Figure Technologies Prices Nasdaq IPO at $25 a Share, Raising $787.5M — What This Means for Blockchain Lending

Figure Technologies IPO priced at $25 per share, raising about $787.5M as FIGR readies Nasdaq debut — key details and implications for blockchain lending.

Figure Technologies, the blockchain-focused lender co-founded by SoFi’s Mike Cagney, has priced its initial public offering at $25 per share, a deal that will raise approximately $787.5 million. Shares of Class A stock are scheduled to begin trading on the Nasdaq under the ticker FIGR on Sept. 11.

The offering totals 31.5 million shares, with roughly 23.5 million coming directly from Figure and about 8 million sold by existing shareholders. Underwriters also hold an option to buy an additional 4.7 million shares, which could expand the offering if exercised. The deal is led by Goldman Sachs, Jefferies and BofA Securities, alongside other banks including Societe Generale, Stifel and Mizuho. The offering is expected to close on Sept. 12, pending customary closing conditions.

Figure says it has helped originate more than $16 billion in home-equity loans, positioning itself as one of the largest non-bank providers in that market by using blockchain and tokenization to streamline lending and secondary-market distribution of loans.

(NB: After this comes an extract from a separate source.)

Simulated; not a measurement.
{"formula": "Y2NiGe6", "space_group": "Amm2", "property": "Bader charges", "method": {"name": "r²SCAN, with Bader's analysis of the density", "program": "our DFT code", "known_error": "In our tests on over 100 crystals, our DFT code's and VASP's mean charges of an element differed by 0.01 e in the median, and by about 0.3 e at most, in perchlorates, where our DFT code's match a calculation with all the electrons."}, "notes": ["Sites are numbered by element in the order of the structure's list, and are given only where an element's atoms differ by 0.05 e or more.", "A Bader charge is not an oxidation state: in a salt it's usually smaller, and in an alloy it also counts how the atoms share the space.", "Our own script averages the atoms' charges, and gives any maximum of the density on a bond between two like atoms of a non-metal or metalloid to those atoms.", "Electrons between the atoms, as in an electride, count as an atom's unless the density has a maximum there."], "values": {"mean_charges_e": {"Y": 1.66, "Ni": -0.59, "Ge": -0.45}, "charges_of_unlike_sites_e": {"Y1": 1.69, "Y2": 1.62, "Ge1": -0.14, "Ge2": -0.3, "Ge3": -0.09, "Ge4": -0.31, "Ge5": -0.93, "Ge6": -0.95}, "mean_basin_volumes_Å3": {"Y": 15.5, "Ni": 14.3, "Ge": 21.2}}, "structure": {"cell": {"a": 4.046, "b": 3.974, "c": 21.409}, "sites": [["Y", "2a", 0, 0, 0], ["Y", "2a", 0, 0, 0.3341], ["Ni", "2b", 0.5, 0, 0.5576], ["Ge", "2a", 0, 0, 0.6133], ["Ge", "2a", 0, 0, 0.7285], ["Ge", "2b", 0.5, 0, 0.1139], ["Ge", "2b", 0.5, 0, 0.2298], ["Ge", "2b", 0.5, 0, 0.4506], ["Ge", "2b", 0.5, 0, 0.878]], "relaxed_in": "r²SCAN", "starting_structure": "a calculated one from the Materials Project"}, "ground_state": {"method": "r²SCAN", "program": "our DFT code", "energy_above_hull_meV_per_atom": 24, "magnetic_order": "none"}, "run_times": {"this_property": ["Our DFT code, r²SCAN single point with Bader charges (9 atoms, 560 k-points): 71 s on 4 vCPUs (AMD EPYC)."]}}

Why it matters: The IPO is a milestone for companies that combine traditional lending products with blockchain infrastructure. A public listing gives Figure broader access to capital and visibility for blockchain-based finance models, and could encourage other fintechs to pursue similar tokenized approaches to asset distribution.

Risk note: Investors should weigh typical IPO risks — market volatility, execution risk and regulatory uncertainty around tokenization and blockchain-finance models — before participating.